It was quite a day at the Capitol, as hordes of teachers were unleashed by their unions for a “professional development day.”
A professional development day is one in which teachers screw kids who are supposed to be preparing for the standardized tests they will take next week so they can act like jackasses protesting Gov. Jindal’s K-12 education reform package.
As I write this, a House Education Committee hearing has been deliberating for more than 12 hours on reform bills with no end in sight.
Here are the bills introduced in the House by Rep. Steve Carter:
- HB976, which establishes a statewide voucher system, provides for the transfer of failing public schools to the Recovery School District and facilitates a few educational alternatives to traditional schools;
- HB974, which reforms teacher tenure and reorients teacher compensation toward performance; and
- HB933, which creates and provides for an early childhood care and education network.
All indications are that they will pass—hopefully before my junior high aged daughter graduates from high school—where they will move to the Senate and we can start all of today’s committee fun over again. For my money, you can never get enough of Democrats droning on about how overhauling a failing school system will harm the poor and minorities.
It warmed my heart to see all these state employees being given the day off to embrace ultra lefty Legislators before they strolled into a committee room to preserve a very good jobs program that doesn’t do a very good job?
Being 49th in education nationwide doesn’t leave Louisiana’s kids very far to fall. And this is all about the kids, right?
Well, let’s ask some of the demonstrators at the Capitol why they turned out today and see. How about this lady:
Wow, something must be wrong here. This lady, a member the Black Alliance for Educational Options (BAEO), is for the governor’s reforms and seems to be concerned with providing her child with a quality education above all.
She is articulate, optimistic and believes that parents—the ones with the greatest vested interest in their kids—might be the ones best qualified to make decisions on the best way to educate them. Seems to make a lot of sense.
In all fairness, we need a counter argument on how the governor’s plans will be detrimental to our kids’ education. I shot these next couple of videos a little later in the day when most of the teachers that had been buses in had left.

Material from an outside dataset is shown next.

{"method": "PBE0", "program": "our DFT code", "structure_from": "PBE0", "calculation": "the dielectric response", "qualified_as": {"refractive index": "of the electrons alone, at long wavelengths", "birefringence": "of the electrons alone, at long wavelengths; in size"}, "caution": "Some of these results are doubtful; see the notes after them.", "values": {"static permittivity": 11.6, "electronic permittivity": 9.36, "refractive index": 3.06, "birefringence": 0.0138}, "details": {"static permittivity": "a mean over directions, with 11.5 along a and 11.7 along c of the calculated I-42d cell", "electronic permittivity": "a mean over directions, with 9.34 along a and 9.42 along c of the calculated I-42d cell", "refractive index": "a mean over directions, with 3.06 along a and 3.07 along c of the calculated I-42d cell"}, "vCPU_hours": 16, "longest_run": "Our DFT code, PBE0 DFPT permittivity and Born charges with their ground state (8 atoms, 6×6×6 k-mesh): 11 min on 32 vCPUs (Intel Xeon)"}, {"method": "r²SCAN with independent particles and HSE06's gap", "program": "our DFT code", "structure_from": "r²SCAN", "calculation": "an absorption spectrum", "qualified_as": {"electronic permittivity": "a mean over directions", "refractive index": "at long wavelengths; a mean over directions", "birefringence": "at long wavelengths; in size"}, "values": {"electronic permittivity": 9.88, "refractive index": 3.14, "birefringence": 0.0218}, "vCPU_hours": 0.21, "longest_run": "Our DFT code, r²SCAN single point with independent-particle optics (8 atoms, 5×5×5 k-mesh, 35 empty bands): 71 s on 4 vCPUs (AMD EPYC)"}, {"method": "r²SCAN0", "program": "our DFT code", "structure_from": "r²SCAN0", "calculation": "the dielectric response", "qualified_as": {"refractive index": "of the electrons alone, at long wavelengths", "birefringence": "of the electrons alone, at long wavelengths; in size"}, "caution": "Some of these results are doubtful; see the notes after them.", "values": {"static permittivity": 11.1, "electronic permittivity": 8.9, "refractive index": 2.98, "birefringence": 0.0129}, "details": {"static permittivity": "a mean over directions, with 11 along a and 11.2 along c of the calculated I-42d cell", "electronic permittivity": "a mean over directions, with 8.88 along a and 8.96 along c of the calculated I-42d cell", "refractive index": "a mean over directions, with 2.98 along a and 2.99 along c of the calculated I-42d cell"}, "vCPU_hours": 15, "longest_run": "Our DFT code, r²SCAN0 DFPT permittivity and Born charges with their ground state (8 atoms, 6×6×6 k-mesh): 11 min on 32 vCPUs (Intel Xeon)"}, {"method": "r²SCANh", "program": "our DFT code", "structure_from": "r²SCANh", "calculation": "the dielectric response", "qualified_as": {"refractive index": "of the electrons alone, at long wavelengths", "birefringence": "of the electrons alone, at long wavelengths; in size"}, "caution": "Some of these results are doubtful; see the notes after them.", "values": {"static permittivity": 12.0, "electronic permittivity": 9.73, "refractive index": 3.12, "birefringence": 0.0084}, "details": {"static permittivity": "a mean over directions, with 11.9 along a and 12.1 along c of the calculated I-42d cell", "electronic permittivity": "a mean over directions, with 9.72 along a and 9.77 along c of the calculated I-42d cell", "refractive index": "a mean over directions, with 3.12 along a and 3.13 along c of the calculated I-42d cell"}, "vCPU_hours": 13, "longest_run": "Our DFT code, r²SCAN DFPT permittivity and Born charges with their ground state (8 atoms, 600 k-points, 1,152-point non-uniform k-mesh for the field's response in a reduced basis): 9.9 min on 16 vCPUs (Intel Xeon)"}], "GW and the Bethe–Salpeter equation": [{"method": "r²SCAN with independent particles and G₀W₀'s gap", "program": "our DFT code", "structure_from": "r²SCAN", "calculation": "an absorption spectrum", "qualified_as": {"electronic permittivity": "a mean over directions", "refractive index": "at long wavelengths; a mean over directions", "birefringence": "at long wavelengths; in size"}, "notes": ["A shift to G₀W₀'s gap, with no excitons to draw the absorption back down, tends to make the index and its dispersion too low, most where the gap is wide."], "values": {"electronic permittivity": 9.91, "refractive index": 3.15, "birefringence": 0.0218}, "vCPU_hours": 7.2, "longest_run": "Our DFT code, G₀W₀@r²SCAN quasiparticle energies with their ground state (8 atoms, 4 k-points, 1,773 bands, 260 eV screening cutoff): 22 min on 4 vCPUs (Intel Xeon)"}]}, "without_a_value": [{"methods": ["the dielectric response, on BLYP in our DFT code"], "why": "It ran, and gave no value of this that we count. Its report says: This tool's values are printed only as calculated, and are too unsure to count as results. In BLYP the least direct gap is only 0.28 eV, which is under the limit that we set for relying on the response to a field."}], "notes_on_the_results": {"notes_on_several_methods": [{"methods": ["LDA", "PBE+D3", "revPBE+D3", "r²SCAN in our DFT code, on the structure from r²SCAN", "r²SCAN+D3"], "note": "The k-mesh may be coarse for the vibrations. It wasn't refined further, since a small error in their forces would change the static permittivity by under 4%."}, {"methods": ["B3LYP", "HSE06+D3", "PBE0", "r²SCAN0", "r²SCANh"], "note": "The field's k-mesh was a little too coarse. So the response is corrected by two thirds of the change that r²SCAN shows from that mesh to a converged one, since HSE06's electronic permittivity changed by about that share in our tests."}]}}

C’mon valued Louisiana educators, tell us why you took a day off work to take a stand for our kids future.
Why are you here?
Okay…I didn’t really hear too much about education in all this. I did hear the word “tenure,” however. She couldn’t have come up from New Orleans just for that…it has to be about the kids.
I also heard this teacher call our governor “crazy” and “retarded.” Now, I’m not really the politically correct type, but I thought you were supposed to say that retarded people are “challenged” or have “special needs,”—you know the type of people that we are being told will suffer more than most under Jindal’s voucher plan.
Let’s give this one more try.
Hey teacher why did YOU leave those kids alone to come to the Capitol and protest the governor’s education reform package?
So, he wants teachers to start a newspaper. That sounds really cool–it sounds super–only I don’t know what it has to do with educating our kids. At least he did mention education, if only to say that Jindal’s reform would work to dumb down our kids, which he admits are already pretty dumb. Hmmmm…
One of the mantras I heard from teacher protesters today was that governor’s education overhaul would destroy Louisiana’s public school system as we know it.
If these teachers are any indication of the people teaching our kids, I say let’s destroy it quickly so we can build a better one in it’s place to give our kids a better future.
Even a crazy, retarded person would agree.